Thursday, May 18, 2017

Distracted Driving among Teens: What We Know about It and How to Prevent It

Wednesday, May 31, 2017
12:00 - 2:00 PM

Each day in the United States, more than 9 people are killed and over 1,000 are injured in crashes that are reported to involve a distracted driver. (1) The National Highway Traffic Safety Administration (NHTSA) reports that in 2015 "Teens were the largest age group reported as distracted at the time of fatal crashes." (2) According to the AAA Foundation for Traffic Safety, distraction was a factor in 58 percent of 1,700 videos of teen drivers taken from in-vehicle event recorders. (3) Distracted driving includes activities such as using a cell phone, texting, and eating while driving. Using in-vehicle technologies like navigation systems or stereos, can also be a source of distraction. Engaging in any of these activities while driving poses a crash risk, endangering the driver, passengers, pedestrians, and bicyclists, as well as other drivers. (2)

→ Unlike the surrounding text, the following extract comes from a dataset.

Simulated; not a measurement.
{"formula": "Na2MgHfTe4", "space_group": "P2/m", "property": "band gap", "method": {"name": "HSE06, without phonons or spin–orbit coupling, but for the values that name the coupling", "program": "dft", "known_error": "In our tests on 27 semiconductors to which it gave under 1 eV, HSE06 missed the measured gap by 0.2 eV on average."}, "notes": ["The change that spin–orbit coupling makes to the gap is from HSE06 made self-consistent with it.", "In our tests on 16 gaps under 4 eV, HSE06 with the coupling was 0.2 eV narrower than measured on average, and it can be 1 eV narrower in an ionic crystal.", "Coordinates of k are in the reciprocal axes of the conventional cell.", "The remaining notes are on the crystal's structure and ground state.", "The ground state's two gaps alone don't show whether spin–orbit coupling has inverted the bands."], "values": {"band_gap_eV": 0.89, "gap_type": "direct", "valence_top_at": "Γ", "conduction_bottom_at": "Γ", "least_direct_gap_eV": 0.89, "band_gap_with_spin_orbit_eV": 0.58, "least_direct_gap_with_spin_orbit_eV": 0.58}, "structure": {"cell": {"a": 7.329, "b": 4.193, "c": 7.767, "beta": 108.12}, "sites": [["Na", "1a", 0, 0, 0], ["Na", "1e", 0.5, 0.5, 0], ["Mg", "1f", 0, 0.5, 0.5], ["Hf", "1g", 0.5, 0, 0.5], ["Te", "2m", 0.2454, 0, 0.7193], ["Te", "2n", 0.2661, 0.5, 0.2763]], "relaxed_in": "r²SCAN+rVV10", "starting_structure": "a calculated one from the Alexandria database"}, "ground_state": {"method": "r²SCAN+rVV10", "program": "dft", "energy_above_hull_meV_per_atom": 13, "band_gap_eV": 0.55, "band_gap_with_spin_orbit_eV": 0.28, "magnetic_order": "none"}, "notes_on_the_results": {"notes": ["The conduction bands are as low at the zone-boundary point k = (0.5, 0, −0.5), to within 0.01 eV."]}, "run_times": {"this_property": ["HSE06 single point with band energies, 3 runs (8 atoms): from 8 s (30 k-points, bands at 5 k-points) to 36 s (72 k-points, bands at 4 k-points) on 16 vCPUs, summing to 53 s.", "HSE06+SOC single point with band energies, 2 runs (8 atoms, 45 k-points): 2.4 min (bands at 1 k-point) and 4.8 min (bands at 7 k-points) on 16 vCPUs (Intel Xeon).", "Together these used 2.1 vCPU-hours."]}}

In this webinar, Dr. Ian Reagan of the Insurance Institute for Highway Safety (IIHS) will explain what IIHS knows about distracted driving as a contributing factor in traffic collisions, contrasting teenage and older drivers throughout to underscore teens' over-representation in these crashes. The topics he will address include the prevalence of distraction in police-reported crash data and the suspect quality of these data. His presentation will conclude with a summary of research about the prevalence and crash risk of specific distracted driving behaviors identified in observational studies. Dr. Dennis Thomas of Dunlap and Associates, Inc. will review recent research studies that explored higher order skill development in teen drivers to increase their safety on the roadway. These studies all involved training young drivers to either better manage their glances at the roadway or anticipate hazards. The results focus on behavioral changes observed on live roadways or through analyses of crashes after exposure to the training.

National Center for Statistics and Analysis. (2017, March). Distracted Driving 2015. (Traffic Safety Facts Research Note. Report No. DOT HS 812 381). Washington, DC: National Highway Traffic Safety Administration.
National Highway Traffic Safety Administration. Facts and Statistics. [cited 2016 Feb 23]; Available from:
Distraction and Teen Crashes: Even Worse than We Thought. (March 25, 2015). AAA Foundation for Traffic Safety.

Ian Reagan, Ph.D. - Dr. Reagan is a senior research scientist at the Insurance Institute for Highway Safety (IIHS). The IIHS is an independent, nonprofit scientific and educational organization dedicated to reducing the losses - deaths, injuries and property damage - from motor vehicle crashes. As a human factors researcher, Dr. Reagan studies how drivers use and adapt to technology in their cars. Since joining IIHS in 2012, Dr. Reagan has conducted research on such topics as crash avoidance technologies and driver distraction. Previously, he worked for the National Highway Traffic Safety Administration (NHTSA) as a research psychologist. Dr. Reagan received a bachelor's degree and a doctorate in psychology from Old Dominion University in Norfolk, Virginia.

Dennis Thomas, Ph.D. - Dr. Thomas's professional experience has encompassed a wide range of topics, but has been primarily focused on transportation safety. Dr. Thomas is the Vice President of Dunlap and Associates, Inc., a consulting firm which provides research and consulting services to government, industry and the legal profession, specializing in applying human factors, systems analysis and risk management techniques to assist clients in understanding and solving problems. Within the field of transportation safety, Dr. Thomas has worked on the development and evaluation of a number of safety programs for passenger vehicle drivers, commercial vehicle drivers, and pedestrians/bicyclists. He has conducted extensive nationwide reviews of traditional driver education programs, online driver education, and advanced driver education for teens. He has also evaluated state-of-the-art computer-based training programs aimed at teaching teens how to manage their glances or to anticipate potentially hazardous driving situations.